### WORK INSTRUCTIONS
Please write out every entry below, word for word.

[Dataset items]
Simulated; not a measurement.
{"formula": "Ga7AlP8", "space_group": "F-43m", "property": "core-level binding energy in X-ray photoemission", "of": {"line": "P 2p3/2"}, "method": {"name": "HSE06 without the valence electrons' spin–orbit coupling, with a core electron taken out of one atom in a supercell of 64 atoms, and the valence electrons relaxed (ΔSCF)", "program": "dft", "known_error": "In our tests without moments, this calculation in HSE06 missed 25 measured lines of B to Ti by 0.45 eV on average, mostly on the low side."}, "notes": ["The hole leaves the supercell charged. The DFT code adds 0.21 eV for its periodic images, with the electrons' permittivity of 9.1 that it gives in r²SCAN.", "Counted from the valence band's top, an energy tells as much of that top as of the atom's charge, and a spectrum that is counted from the Fermi level would lie higher.", "The sites of P are numbered as the structure lists them, and a value without a site is the mean over its atoms.", "The energies are the calculation's own, with no measured line to set their scale. In the supercell, the DFT code's search for a lower state of the electrons was off. Satellites, vibrations and surfaces are left out.", "The remaining notes are on the crystal's structure and ground state.", "The gap in r²SCAN is typically 20 to 30% too narrow, by our tests."], "values": {"binding_energy_from_the_valence_band_top_eV": 127.9, "binding_energy_from_the_valence_band_top_by_site_eV": {"P1": 127.87, "P2": 127.93}, "counted_from": "the valence band's top"}, "structure": {"cell": {"a": 10.912}, "sites": [["Ga", "4a", 0, 0, 0], ["Ga", "24g", 0.0001, 0.25, 0.25], ["Al", "4b", 0.5, 0.5, 0.5], ["P", "16e", 0.375, 0.375, 0.375], ["P", "16e", 0.875, 0.875, 0.875]], "relaxed_in": "r²SCAN", "starting_structure": "an ordered model of a disordered alloy, made by putting other elements into a structure from the Materials Project or the Crystallography Open Database and relaxing it with the learned potential PET-OMat"}, "ground_state": {"method": "r²SCAN", "program": "dft", "energy_above_hull_meV_per_atom": 2, "magnetic_order": "none"}, "notes_on_the_results": {"notes": ["The same calculation in plain r²SCAN gives a mean of 130.00 eV. Part of that difference is the core's own, and alike in all of the element's crystals."]}, "run_times": {"this_property": ["HSE06 single point (16 atoms, 32 k-points): 31 s on 16 vCPUs (AMD EPYC).", "r²SCAN DFPT permittivity and Born charges with their ground state (16 atoms, 4×4×4 k-mesh, 4×4×4 k-mesh for the density and further k-points of its own for the field's response): 17 s on 16 vCPUs (AMD EPYC).", "pydefect, image-charge correction: 2 s on 4 vCPUs (Intel Xeon).", "HSE06 ΔSCF core-level binding energy from a ground state and a spin-polarised core-hole run, 2 runs (64 atoms, 2×2×2 k-mesh): 19 to 20 min each on 32 vCPUs (AMD EPYC).", "r²SCAN single point (16 atoms, 32 k-points): 8 s on 4 vCPUs (AMD EPYC).", "r²SCAN ΔSCF core-level binding energy from a ground state and a spin-polarised core-hole run, 2 runs (64 atoms, 2×2×2 k-mesh): 45 to 61 s each on 16 vCPUs (AMD EPYC).", "Together these used 21 vCPU-hours."]}}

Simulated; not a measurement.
{"formula": "CaAl4O7", "space_group": "Pmn2_1", "property": "Bader charges", "method": {"name": "r²SCAN, with Bader's analysis of the density", "program": "our DFT code", "known_error": "In our tests on over 100 crystals, our DFT code's and VASP's mean charges of an element differed by 0.01 e in the median, and by about 0.3 e at most, in perchlorates, where our DFT code's match a calculation with all the electrons."}, "notes": ["Sites are numbered by element in the order of the structure's list, and are given only where an element's atoms differ by 0.05 e or more.", "A Bader charge is not an oxidation state: in a salt it's usually smaller, and in an alloy it also counts how the atoms share the space.", "Our own script averages the atoms' charges, and gives any maximum of the density on a bond between two like atoms of a non-metal or metalloid to those atoms.", "The remaining notes are on the crystal's structure and ground state.", "The gap in r²SCAN is typically 20 to 30% too narrow, by our tests."], "values": {"mean_charges_e": {"Ca": 1.68, "Al": 2.56, "O": -1.7}, "charges_of_unlike_sites_e": {"O1": -1.67, "O2": -1.69, "O3": -1.7, "O4": -1.74}, "mean_basin_volumes_Å3": {"Ca": 16.0, "Al": 3.5, "O": 18.4}}, "structure": {"cell": {"a": 12.684, "b": 5.12, "c": 4.906}, "sites": [["Ca", "2a", 0, 0.1583, 0], ["Al", "4b", 0.1191, 0.6723, 0.3609], ["Al", "4b", 0.2487, 0.1747, 0.3476], ["O", "2a", 0, 0.7952, 0.2428], ["O", "4b", 0.1323, 0.3427, 0.2716], ["O", "4b", 0.1339, 0.7286, 0.706], ["O", "4b", 0.2233, 0.8588, 0.2026]], "relaxed_in": "r²SCAN", "starting_structure": "a calculated one from the Alexandria database"}, "ground_state": {"method": "r²SCAN", "program": "our DFT code", "energy_above_hull_meV_per_atom": 113, "magnetic_order": "none"}, "notes_on_the_results": {"notes": ["The remaining notes are on the crystal's structure and ground state.", "Another structure of this formula, a measured one (COD 3500014) in space group C2/c, lies 110 meV per atom below the crystal."]}, "run_times": {"this_property": ["Our DFT code, r²SCAN single point with Bader charges (24 atoms, 120 k-points): 39 s on 4 vCPUs (AMD EPYC)."]}}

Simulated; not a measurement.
{"formula": "NiCoSe2", "space_group": "P-4m2", "property": "Bader charges", "method": {"name": "r²SCAN+rVV10, with Bader's analysis of the density", "program": "our DFT code", "known_error": "In our tests on over 100 crystals, our DFT code's and VASP's mean charges of an element differed by 0.01 e in the median, and by about 0.3 e at most, in perchlorates, where our DFT code's match a calculation with all the electrons."}, "notes": ["A Bader charge is not an oxidation state: in a salt it's usually smaller, and in an alloy it also counts how the atoms share the space.", "Our own script averages the atoms' charges, and gives any maximum of the density on a bond between two like atoms of a non-metal or metalloid to those atoms.", "Electrons between the atoms, as in an electride, count as an atom's unless the density has a maximum there.", "The remaining notes are on the crystal's structure and ground state.", "Without a U, r²SCAN+rVV10 can turn an insulating sulfide or selenide with moments into a metal, as r²SCAN did GaV₄S₈ in our tests, though most such metals had no gap in HSE06 either.", "r²SCAN+rVV10 can give a metal moments that are too large, or that the real one lacks, and can choose the wrong order."], "caution": "The crystal's structure or ground state is in some doubt; see the notes after the results.", "values": {"mean_charges_e": {"Ni": 0.29, "Co": 0.57, "Se": -0.43}, "mean_basin_volumes_Å3": {"Ni": 12.2, "Co": 11.6, "Se": 24.8}}, "structure": {"cell": {"a": 3.699, "c": 5.36}, "sites": [["Ni", "1a", 0, 0, 0], ["Co", "1b", 0.5, 0.5, 0], ["Se", "2g", 0, 0.5, 0.2656]], "relaxed_in": "r²SCAN+rVV10", "starting_structure": "a calculated one from the Alexandria database"}, "ground_state": {"method": "r²SCAN+rVV10", "program": "our DFT code", "energy_above_hull_meV_per_atom": 88, "magnetic_order": "ferrimagnetic"}, "notes_on_the_results": {"notes": ["The remaining notes are on the crystal's structure and ground state.", "Another structure of this formula, one from the Materials Project in space group P-3m1, lies 18 meV per atom below the crystal."]}, "run_times": {"this_property": ["Our DFT code, r²SCAN+rVV10 single point with Bader charges (16 atoms, 768 k-points, spin-polarised): 11 min on 16 vCPUs (Intel Xeon)."]}}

### TASK SOLUTION
Simulated; not a measurement.
{"formula": "Ga7AlP8", "space_group": "F-43m", "property": "core-level binding energy in X-ray photoemission", "of": {"line": "P 2p3/2"}, "method": {"name": "HSE06 without the valence electrons' spin–orbit coupling, with a core electron taken out of one atom in a supercell of 64 atoms, and the valence electrons relaxed (ΔSCF)", "program": "dft", "known_error": "In our tests without moments, this calculation in HSE06 missed 25 measured lines of B to Ti by 0.45 eV on average, mostly on the low side."}, "notes": ["The hole leaves the supercell charged. The DFT code adds 0.21 eV for its periodic images, with the electrons' permittivity of 9.1 that it gives in r²SCAN.", "Counted from the valence band's top, an energy tells as much of that top as of the atom's charge, and a spectrum that is counted from the Fermi level would lie higher.", "The sites of P are numbered as the structure lists them, and a value without a site is the mean over its atoms.", "The energies are the calculation's own, with no measured line to set their scale. In the supercell, the DFT code's search for a lower state of the electrons was off. Satellites, vibrations and surfaces are left out.", "The remaining notes are on the crystal's structure and ground state.", "The gap in r²SCAN is typically 20 to 30% too narrow, by our tests."], "values": {"binding_energy_from_the_valence_band_top_eV": 127.9, "binding_energy_from_the_valence_band_top_by_site_eV": {"P1": 127.87, "P2": 127.93}, "counted_from": "the valence band's top"}, "structure": {"cell": {"a": 10.912}, "sites": [["Ga", "4a", 0, 0, 0], ["Ga", "24g", 0.0001, 0.25, 0.25], ["Al", "4b", 0.5, 0.5, 0.5], ["P", "16e", 0.375, 0.375, 0.375], ["P", "16e", 0.875, 0.875, 0.875]], "relaxed_in": "r²SCAN", "starting_structure": "an ordered model of a disordered alloy, made by putting other elements into a structure from the Materials Project or the Crystallography Open Database and relaxing it with the learned potential PET-OMat"}, "ground_state": {"method": "r²SCAN", "program": "dft", "energy_above_hull_meV_per_atom": 2, "magnetic_order": "none"}, "notes_on_the_results": {"notes": ["The same calculation in plain r²SCAN gives a mean of 130.00 eV. Part of that difference is the core's own, and alike in all of the element's crystals."]}, "run_times": {"this_property": ["HSE06 single point (16 atoms, 32 k-points): 31 s on 16 vCPUs (AMD EPYC).", "r²SCAN DFPT permittivity and Born charges with their ground state (16 atoms, 4×4×4 k-mesh, 4×4×4 k-mesh for the density and further k-points of its own for the field's response): 17 s on 16 vCPUs (AMD EPYC).", "pydefect, image-charge correction: 2 s on 4 vCPUs (Intel Xeon).", "HSE06 ΔSCF core-level binding energy from a ground state and a spin-polarised core-hole run, 2 runs (64 atoms, 2×2×2 k-mesh): 19 to 20 min each on 32 vCPUs (AMD EPYC).", "r²SCAN single point (16 atoms, 32 k-points): 8 s on 4 vCPUs (AMD EPYC).", "r²SCAN ΔSCF core-level binding energy from a ground state and a spin-polarised core-hole run, 2 runs (64 atoms, 2×2×2 k-mesh): 45 to 61 s each on 16 vCPUs (AMD EPYC).", "Together these used 21 vCPU-hours."]}}

Simulated; not a measurement.
{"formula": "CaAl4O7", "space_group": "Pmn2_1", "property": "Bader charges", "method": {"name": "r²SCAN, with Bader's analysis of the density", "program": "our DFT code", "known_error": "In our tests on over 100 crystals, our DFT code's and VASP's mean charges of an element differed by 0.01 e in the median, and by about 0.3 e at most, in perchlorates, where our DFT code's match a calculation with all the electrons."}, "notes": ["Sites are numbered by element in the order of the structure's list, and are given only where an element's atoms differ by 0.05 e or more.", "A Bader charge is not an oxidation state: in a salt it's usually smaller, and in an alloy it also counts how the atoms share the space.", "Our own script averages the atoms' charges, and gives any maximum of the density on a bond between two like atoms of a non-metal or metalloid to those atoms.", "The remaining notes are on the crystal's structure and ground state.", "The gap in r²SCAN is typically 20 to 30% too narrow, by our tests."], "values": {"mean_charges_e": {"Ca": 1.68, "Al": 2.56, "O": -1.7}, "charges_of_unlike_sites_e": {"O1": -1.67, "O2": -1.69, "O3": -1.7, "O4": -1.74}, "mean_basin_volumes_Å3": {"Ca": 16.0, "Al": 3.5, "O": 18.4}}, "structure": {"cell": {"a": 12.684, "b": 5.12, "c": 4.906}, "sites": [["Ca", "2a", 0, 0.1583, 0], ["Al", "4b", 0.1191, 0.6723, 0.3609], ["Al", "4b", 0.2487, 0.1747, 0.3476], ["O", "2a", 0, 0.7952, 0.2428], ["O", "4b", 0.1323, 0.3427, 0.2716], ["O", "4b", 0.1339, 0.7286, 0.706], ["O", "4b", 0.2233, 0.8588, 0.2026]], "relaxed_in": "r²SCAN", "starting_structure": "a calculated one from the Alexandria database"}, "ground_state": {"method": "r²SCAN", "program": "our DFT code", "energy_above_hull_meV_per_atom": 113, "magnetic_order": "none"}, "notes_on_the_results": {"notes": ["The remaining notes are on the crystal's structure and ground state.", "Another structure of this formula, a measured one (COD 3500014) in space group C2/c, lies 110 meV per atom below the crystal."]}, "run_times": {"this_property": ["Our DFT code, r²SCAN single point with Bader charges (24 atoms, 120 k-points): 39 s on 4 vCPUs (AMD EPYC)."]}}

Simulated; not a measurement.
{"formula": "NiCoSe2", "space_group": "P-4m2", "property": "Bader charges", "method": {"name": "r²SCAN+rVV10, with Bader's analysis of the density", "program": "our DFT code", "known_error": "In our tests on over 100 crystals, our DFT code's and VASP's mean charges of an element differed by 0.01 e in the median, and by about 0.3 e at most, in perchlorates, where our DFT code's match a calculation with all the electrons."}, "notes": ["A Bader charge is not an oxidation state: in a salt it's usually smaller, and in an alloy it also counts how the atoms share the space.", "Our own script averages the atoms' charges, and gives any maximum of the density on a bond between two like atoms of a non-metal or metalloid to those atoms.", "Electrons between the atoms, as in an electride, count as an atom's unless the density has a maximum there.", "The remaining notes are on the crystal's structure and ground state.", "Without a U, r²SCAN+rVV10 can turn an insulating sulfide or selenide with moments into a metal, as r²SCAN did GaV₄S₈ in our tests, though most such metals had no gap in HSE06 either.", "r²SCAN+rVV10 can give a metal moments that are too large, or that the real one lacks, and can choose the wrong order."], "caution": "The crystal's structure or ground state is in some doubt; see the notes after the results.", "values": {"mean_charges_e": {"Ni": 0.29, "Co": 0.57, "Se": -0.43}, "mean_basin_volumes_Å3": {"Ni": 12.2, "Co": 11.6, "Se": 24.8}}, "structure": {"cell": {"a": 3.699, "c": 5.36}, "sites": [["Ni", "1a", 0, 0, 0], ["Co", "1b", 0.5, 0.5, 0], ["Se", "2g", 0, 0.5, 0.2656]], "relaxed_in": "r²SCAN+rVV10", "starting_structure": "a calculated one from the Alexandria database"}, "ground_state": {"method": "r²SCAN+rVV10", "program": "our DFT code", "energy_above_hull_meV_per_atom": 88, "magnetic_order": "ferrimagnetic"}, "notes_on_the_results": {"notes": ["The remaining notes are on the crystal's structure and ground state.", "Another structure of this formula, one from the Materials Project in space group P-3m1, lies 18 meV per atom below the crystal."]}, "run_times": {"this_property": ["Our DFT code, r²SCAN+rVV10 single point with Bader charges (16 atoms, 768 k-points, spin-polarised): 11 min on 16 vCPUs (Intel Xeon)."]}}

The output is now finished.